Thursday 20 June 2013

There have been two attempted abductions

in our local area within the last week. A man using a fake taxi has attempted to lure children in by claiming their parents have had an accident and he has been sent to get them. 
Fortunately both children had the good sense to run back into their schools and report the incident. Their schools, the police and the media have made certain that people have been made aware of the incidents.
That is a good thing. The bad thing is that even those few parents who were prepared to allow their children to walk home from school are now finding other ways of getting them from school.
After-school hours care is also crowded. There are long waiting lists for places.  
One of the childhood rites of passage for my generation was "being old enough to be trusted to walk home from school on your own". Even I was allowed to ride my tricycle to and from school when we lived in the city. When we moved to the country we always lived next door to the school.
I have been trying to remember when my generation started moving around alone. My father says that he was only taken to school for the first few weeks. After that he insisted on going alone. The school, the same one I attended in the city, was about a half a mile away. For me it was over a mile. In both cases there was a railway line and more than one wide road to cross - without traffic lights. 
Of course the traffic was not nearly as heavy. Not everyone owned a car and those who did would not have used them for picking children up from school. The assumption was that you walked or you rode your bike to school. 
From memory, and my father agrees with me, I was expected to go to and from school alone when I left the "infant" section and started in the "primary". I had "skipped" a year so I must have been barely six. Other children would have been seven. When my brother began school the following year I was, once again, expected to go to and from school with my mother because she was escorting him. I objected strongly. Eventually my father said I was to go alone. I would pedal past my mother and ignore her, my brother and my sister in the pusher. I was much too grown up to talk to them.
I can remember just one "near miss" - reported to my parents - but the driver was apparently at fault. I was on the footpath and he mounted the pavement after a visit to a local hotel. Fortunately he was travelling slowly enough that I stopped in time. I don't know what happened to him but I was given a thrashing by my mother before the circumstances were made fully known to her. I suppose the incident had frightened her. She did not apologise to me.
Nobody ever approached me with an invitation to get in their car. I do not remember even hearing of such invitations. We just knew not to talk to strangers and not to go with strangers or accept their sweets. 
After school and at weekends children roamed. There were adults there somewhere in the background but they went about their business and we went about ours. We did not have "play dates" or "sleepovers". We did "messages" for our mothers and on the way home we visited the horses which pulled the bread van and the milk float. 
The change must have been gradual. We noticed it when we returned to the city. My youngest sister was just starting at secondary school. By then it was considered that she was "old enough" to travel alone - but only just. 
My brother and sisters say they are glad they grew up in the country and could roam freely. I think I was fortunate to have grown up at a time when it was still possible. I think we managed to learn a great deal by being left alone. 
I just wonder how the next generation of children are going to manage their children - and hope they don't get abducted because they have never been able to learn through being left alone. 

5 comments:

Helen Devries said...

Goodness..you too did the 'messages' as I did when on holiday with the family in Scotland.
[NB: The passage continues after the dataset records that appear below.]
Relaxed structures: P42/mnm MgH2(101) on P21/c La2Si2O7(001)

2 cells of MgH2(101) on 1 of La2Si2O7(001), with [10-1] along [100]; the film is strained by +0.9% and −2.1% in the plane and +0.5% along its normal. The learned potential PET-MAD placed the film on the substrate, for up to three pairs of terminations. DFT then relaxed up to 6 Å on each side of the interface, with the rest of the substrate held and the rest of the film rigid, and the same atoms of each slab alone.

The interface (64 H, 12 La, 32 Mg, 42 O and 12 Si atoms), relaxed in r2SCAN+rVV10:
162
Lattice="5.4243 0 0 0 8.7458 0 0 0 53.76" pbc="T T F"
O 3.498 3.251 6.913
La 1.684 2.153 7.451
O 0.544 3.92 7.537
Si 4.408 4.219 7.856
O 4.05 5.777 7.891
O 0.098 1.232 9.125
O 1.246 6.981 9.062
La 4.316 7.543 9.148
O 2.94 1.236 9.359
O 4.152 3.617 9.4
Si 4.285 2.062 9.826
Si 1.471 6.635 10.605
O 1.414 5.079 11.075
O 2.853 7.35 11.108
O 0.222 7.448 11.33
La 1.464 0.928 11.373
O 4.529 1.913 11.411
O 1.965 2.873 12.503
Si 1.575 4.435 12.566
La 4.201 7.076 13.253
O 0.219 4.668 13.447
O 2.808 5.109 13.381
O 2.728 0.295 13.544
O 0.138 0.736 13.61
La 4.169 2.703 13.737
Si 1.371 0.062 14.424
O 0.981 7.246 14.488
La 1.494 5.317 15.608
O 3.78 6.428 15.552
O 2.77 3.097 15.743
O 1.542 0.685 15.918
O 0.181 3.019 16
Si 1.545 2.225 16.424
Si 4.066 6.52 17.135
O 0.006 5.727 17.559
O 4.07 8.061 17.641
O 2.841 5.648 17.816
O 1.832 2.318 18.007
La 4.117 3.428 17.951
O 4.63 1.5 19.071
Si 4.24 8.684 19.135
La 1.442 6.043 19.822
O 0.049 8.01 19.949
O 2.884 8.451 20.015
O 5.393 4.078 20.112
O 2.803 3.637 20.178
La 1.41 1.67 20.305
Si 4.035 4.305 21.002
O 3.65 5.871 21.065
La 4.162 7.839 22.149
O 5.416 1.316 22.231
O 0.987 6.62 22.17
O 4.17 3.68 22.505
O 2.813 1.351 22.556
Si 4.194 2.126 22.999
Si 1.252 6.675 23.751
O 2.733 7.219 24.133
O 0.138 7.748 24.331
La 1.326 1.189 24.518
O 4.52 1.892 24.545
O 0.821 5.311 24.536
O 1.849 3.079 25.472
Si 1.25 4.467 25.915
La 4.231 6.461 25.969
O 2.289 5.45 26.702
O 5.282 4.498 26.751
H 3.353 8.026 27.524
H 0.419 7.283 27.677
H 0.282 1.673 27.777
H 3.071 2.79 27.896
Mg 4.595 3.657 28.392
Mg 1.812 6.066 28.532
Mg 4.851 8.645 28.639
Mg 1.97 1.676 28.755
H 3.63 5.3 29.126
H 0.861 4.611 29.266
H 1.041 0.283 29.545
H 3.554 0.843 29.523
H 4.814 2.97 30.255
H 2.098 6.891 30.255
H 4.851 7.414 30.256
H 2.083 2.525 30.435
Mg 3.701 6.055 30.967
Mg 0.937 3.884 31.052
Mg 3.656 1.7 31.172
Mg 0.955 8.176 31.163
H 2.546 4.73 31.804
H 5.245 5.216 31.806
H 2.507 0.346 31.903
H 5.222 0.799 31.896
H 1.057 3.028 32.822
H 3.794 6.912 32.78
H 3.795 2.564 32.855
H 1.088 7.339 32.855
Mg 5.342 1.678 33.593
Mg 2.63 3.865 33.593
Mg 5.342 6.051 33.593
Mg 2.63 8.238 33.593
H 4.199 0.345 34.353
H 1.487 0.825 34.353
H 4.199 4.718 34.353
H 1.487 5.197 34.353
H 0.024 2.532 35.328
H 2.736 3.011 35.328
H 0.024 6.905 35.328
H 2.736 7.384 35.328
Mg 1.594 1.678 36.088
Mg 4.306 3.865 36.088
Mg 1.594 6.051 36.088
Mg 4.306 8.238 36.088
H 0.451 0.345 36.849
H 3.164 0.825 36.849
H 0.451 4.718 36.849
H 3.164 5.197 36.849
H 1.7 2.532 37.823
H 4.412 3.011 37.823
H 1.7 6.905 37.823
H 4.412 7.384 37.823
Mg 3.27 1.678 38.584
Mg 0.558 3.865 38.584
Mg 3.27 6.051 38.584
Mg 0.558 8.238 38.584
H 2.128 0.345 39.345
H 4.84 0.825 39.345
H 2.128 4.718 39.345
H 4.84 5.197 39.345
H 3.377 2.532 40.319
H 0.664 3.011 40.319
H 3.377 6.905 40.319
H 0.664 7.384 40.319
Mg 4.946 1.678 41.08
Mg 2.234 3.865 41.08
Mg 4.946 6.051 41.08
Mg 2.234 8.238 41.08
H 3.808 0.338 41.838
H 1.099 0.834 41.834
H 3.808 4.71 41.838
H 1.099 5.207 41.834
H 5.055 2.527 42.807
H 2.346 3.007 42.804
H 5.055 6.9 42.807
H 2.346 7.38 42.804
Mg 1.201 1.709 43.575
Mg 3.913 3.83 43.576
Mg 1.201 6.082 43.575
Mg 3.913 8.203 43.576
H 0.06 0.35 44.275
H 2.774 0.817 44.271
H 0.06 4.723 44.275
H 2.774 5.19 44.271
H 1.294 2.502 45.364
H 4.011 3.028 45.364
H 1.294 6.875 45.364
H 4.011 7.401 45.364
Mg 2.959 1.494 46.031
Mg 0.249 4.041 46.033
Mg 2.959 5.867 46.031
Mg 0.249 8.414 46.033
H 1.771 0.313 46.865
H 4.477 0.845 46.862
H 1.771 4.686 46.865
H 4.477 5.218 46.862

The strained slab of P42/mnm MgH2(101) alone (64 H and 32 Mg atoms), relaxed in r2SCAN+rVV10:
96
Lattice="5.4243 0 0 0 8.7458 0 0 0 33.6" pbc="T T F"
H 0.407 2.504 7.274
H 3.12 3.035 7.272
H 0.411 6.89 7.271
H 3.12 7.418 7.277
Mg 1.928 1.858 8.106
Mg 4.637 3.677 8.108
Mg 1.926 6.239 8.105
Mg 4.641 8.061 8.107
H 0.884 0.324 8.775
H 3.597 0.851 8.772
H 0.878 4.701 8.768
H 3.591 5.221 8.767
H 2.123 2.547 9.862
H 4.833 3.005 9.868
H 2.12 6.915 9.865
H 4.834 7.376 9.862
Mg 3.689 1.647 10.564
Mg 0.98 3.903 10.56
Mg 3.691 6.019 10.56
Mg 0.978 8.273 10.564
H 2.541 0.353 11.336
H 5.255 0.823 11.334
H 2.544 4.726 11.335
H 5.257 5.198 11.332
H 3.796 2.527 12.301
H 1.084 3.02 12.298
H 3.796 6.901 12.299
H 1.083 7.395 12.301
Mg 5.371 1.681 13.057
Mg 2.659 3.867 13.057
Mg 5.371 6.054 13.057
Mg 2.659 8.24 13.057
H 4.229 0.348 13.817
H 1.517 0.827 13.817
H 4.229 4.721 13.817
H 1.517 5.2 13.817
H 0.053 2.534 14.792
H 2.765 3.014 14.792
H 0.053 6.907 14.792
H 2.765 7.386 14.792
Mg 1.623 1.681 15.552
Mg 4.335 3.867 15.552
Mg 1.623 6.054 15.552
Mg 4.335 8.24 15.552
H 0.481 0.348 16.313
H 3.193 0.827 16.313
H 0.481 4.721 16.313
H 3.193 5.2 16.313
H 1.73 2.534 17.287
H 4.442 3.014 17.287
H 1.73 6.907 17.287
H 4.442 7.386 17.287
Mg 3.299 1.681 18.048
Mg 0.587 3.867 18.048
Mg 3.299 6.054 18.048
Mg 0.587 8.24 18.048
H 2.157 0.348 18.809
H 4.869 0.827 18.809
H 2.157 4.721 18.809
H 4.869 5.2 18.809
H 3.406 2.534 19.783
H 0.694 3.014 19.783
H 3.406 6.907 19.783
H 0.694 7.386 19.783
Mg 4.976 1.681 20.544
Mg 2.263 3.867 20.544
Mg 4.976 6.054 20.544
Mg 2.263 8.24 20.544
H 3.838 0.34 21.302
H 1.128 0.837 21.298
H 3.838 4.713 21.302
H 1.128 5.21 21.298
H 5.084 2.53 22.271
H 2.376 3.01 22.268
H 5.084 6.903 22.271
H 2.376 7.383 22.268
Mg 1.23 1.712 23.039
Mg 3.943 3.832 23.04
Mg 1.23 6.084 23.039
Mg 3.943 8.205 23.04
H 0.089 0.353 23.738
H 2.803 0.82 23.735
H 0.089 4.726 23.738
H 2.803 5.193 23.735
H 1.323 2.505 24.828
H 4.041 3.031 24.828
H 1.323 6.878 24.828
H 4.041 7.404 24.828
Mg 2.988 1.497 25.495
Mg 0.278 4.043 25.497
Mg 2.988 5.87 25.495
Mg 0.278 8.416 25.497
H 1.8 0.315 26.328
H 4.506 0.848 26.326
H 1.8 4.688 26.328
H 4.506 5.221 26.326

The interface (64 H, 12 La, 32 Mg, 42 O and 12 Si atoms), relaxed in r2SCAN+rVV10:
162
Lattice="5.4243 0 0 0 8.7458 0 0 0 53.76" pbc="T T F"
O 5.419 4.089 6.618
O 2.74 3.845 6.787
La 1.495 5.597 6.868
Si 4.106 4.247 7.516
O 3.914 5.895 7.753
O 4.29 3.49 8.95
O 1.218 6.728 8.915
O 0.071 1.001 9.204
La 4.183 7.782 9.15
O 3.008 1.152 9.538
Si 4.346 2.062 9.722
Si 1.401 6.577 10.521
O 1.389 5.036 10.993
O 2.753 7.328 11.012
O 0.139 7.409 11.156
La 1.412 0.993 11.264
O 4.686 2.287 11.298
O 1.965 2.873 12.435
Si 1.575 4.435 12.499
La 4.201 7.076 13.186
O 2.808 5.109 13.313
O 0.219 4.668 13.379
O 2.728 0.295 13.476
O 0.138 0.736 13.542
La 4.169 2.703 13.669
Si 1.371 0.062 14.356
O 0.981 7.246 14.42
La 1.494 5.317 15.54
O 3.78 6.428 15.485
O 2.77 3.097 15.676
O 1.542 0.685 15.85
O 0.181 3.019 15.932
Si 1.545 2.225 16.356
Si 4.066 6.52 17.068
O 0.006 5.727 17.492
O 4.07 8.061 17.574
O 2.841 5.648 17.748
O 1.832 2.318 17.939
La 4.117 3.428 17.883
O 4.63 1.5 19.003
Si 4.24 8.684 19.067
La 1.442 6.043 19.754
O 0.049 8.01 19.881
O 2.884 8.451 19.948
O 5.393 4.078 20.044
O 2.803 3.637 20.111
La 1.41 1.67 20.238
Si 4.034 4.333 20.913
O 3.615 5.884 20.947
La 4.16 7.784 22.129
O 0.048 1.37 22.223
O 0.863 6.416 22.182
O 2.85 1.428 22.394
O 4.201 3.742 22.437
Si 4.21 2.182 22.862
Si 1.18 6.781 23.73
O 2.555 7.632 23.883
O 0.059 7.898 24.156
La 1.435 1.031 24.279
O 4.41 1.979 24.461
O 1.075 5.512 24.734
O 1.822 3.118 25.445
Si 1.536 4.645 26.008
La 4.081 3.15 26.429
O 2.897 5.13 26.745
O 0.379 4.486 27.123
H 4.942 7.074 28.029
H 2.416 2.488 28.094
H 2.343 7.753 28.053
H 4.994 1.915 28.176
Mg 3.414 6.112 28.455
Mg 0.842 3.681 28.897
Mg 0.747 7.978 29.006
Mg 3.41 1.266 29.163
H 4.45 4.426 29.42
H 1.869 5.124 29.511
H 4.617 0.115 29.84
H 1.744 0.649 29.814
H 3.34 6.724 30.516
H 0.613 2.843 30.615
H 3.28 2.332 30.71
H 0.623 7.167 30.69
Mg 4.436 3.73 31.307
Mg 1.809 5.862 31.331
Mg 1.71 1.493 31.484
Mg 4.471 7.958 31.461
H 2.882 4.524 32.122
H 0.179 5.028 32.096
H 2.913 0.153 32.19
H 0.185 0.588 32.218
H 4.359 2.833 33.1
H 1.647 6.702 33.116
H 1.626 2.363 33.162
H 4.333 7.143 33.161
Mg 0.08 1.48 33.901
Mg 2.792 3.667 33.901
Mg 0.08 5.853 33.901
Mg 2.792 8.04 33.901
H 1.222 0.147 34.661
H 3.934 0.627 34.661
H 1.222 4.52 34.661
H 3.934 4.999 34.661
H 5.397 2.334 35.636
H 2.685 2.813 35.636
H 5.397 6.707 35.636
H 2.685 7.186 35.636
Mg 3.828 1.48 36.396
Mg 1.115 3.667 36.396
Mg 3.828 5.853 36.396
Mg 1.115 8.04 36.396
H 4.97 0.147 37.157
H 2.258 0.627 37.157
H 4.97 4.52 37.157
H 2.258 4.999 37.157
H 3.721 2.334 38.131
H 1.009 2.813 38.131
H 3.721 6.707 38.131
H 1.009 7.186 38.131
Mg 2.151 1.48 38.892
Mg 4.864 3.667 38.892
Mg 2.151 5.853 38.892
Mg 4.864 8.04 38.892
H 3.294 0.147 39.653
H 0.582 0.627 39.653
H 3.294 4.52 39.653
H 0.582 4.999 39.653
H 2.045 2.334 40.627
H 4.757 2.813 40.627
H 2.045 6.707 40.627
H 4.757 7.186 40.627
Mg 0.475 1.48 41.388
Mg 3.187 3.667 41.388
Mg 0.475 5.853 41.388
Mg 3.187 8.04 41.388
H 1.613 0.14 42.146
H 4.323 0.636 42.142
H 1.613 4.513 42.146
H 4.323 5.009 42.142
H 0.366 2.33 43.115
H 3.075 2.809 43.112
H 0.366 6.702 43.115
H 3.075 7.182 43.112
Mg 4.22 1.511 43.883
Mg 1.508 3.632 43.884
Mg 4.22 5.884 43.883
Mg 1.508 8.005 43.884
H 5.362 0.152 44.583
H 2.647 0.619 44.579
H 5.362 4.525 44.583
H 2.647 4.992 44.579
H 4.127 2.304 45.672
H 1.41 2.83 45.672
H 4.127 6.677 45.672
H 1.41 7.203 45.672
Mg 2.462 1.296 46.339
Mg 5.172 3.843 46.342
Mg 2.462 5.669 46.339
Mg 5.172 8.216 46.342
H 3.651 0.115 47.173
H 0.945 0.647 47.17
H 3.651 4.488 47.173
H 0.945 5.02 47.17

I walked half a mile to school once my mother was satisfied that I would be walking with friends at five years.

We knew that we were not to accept any approaches from strangers...not that we had any.

catdownunder said...

I think "message" is Scottish Helen - I think the English is "errand" but my paternal grandparents were physically closest and that was the term they used so my father used it and my mother must have adhered to it. We didn't do those things for my maternal grandparents. It was not that sort of relationship.

Anonymous said...

I, and all my siblings at various times, walked into town ... 5 miles away, though we all made sure we could get a ride home. (To be fair, it was downhill part of the way in, uphill part of the way home!)
By contrast, I got my first grey hairs watching (from the kitchen window) my then five year old daughter walking two and a half blocks to school!

Sara said...

Your post brought back memories of growing up in small town Northern Ontario in the 50's, where my brothers and I, and all of our neighbourhood friends, walked or cycled the mile to our local elementary school in all sorts of weather. My own children, born in the 80's, grew up very differently in the centre of the city, in Toronto, but were also able to walk unsupervised to school from age 7 or so, and allowed to travel the subway alone beginning at 11. Sadly, we also have had child abductions and attempted abductions in Ontario which although rare have understandably frightened many parents , but the answer is not to deprive our children of a reaonable amount of independence. They need it to grow . And of course, it would help if we stopped the pious pointing of fingers at the parents for not being there whenever an event of this type occurs, but that may just be human nature !

Miriam said...

I was allowed to go home on two buses from age 7. But my mother, nearly a century ago, was once told by a man to stand with her face to a wall before she ran home, and something happened to me that I never told anyone about. Danger was always there, although it has probably become more common.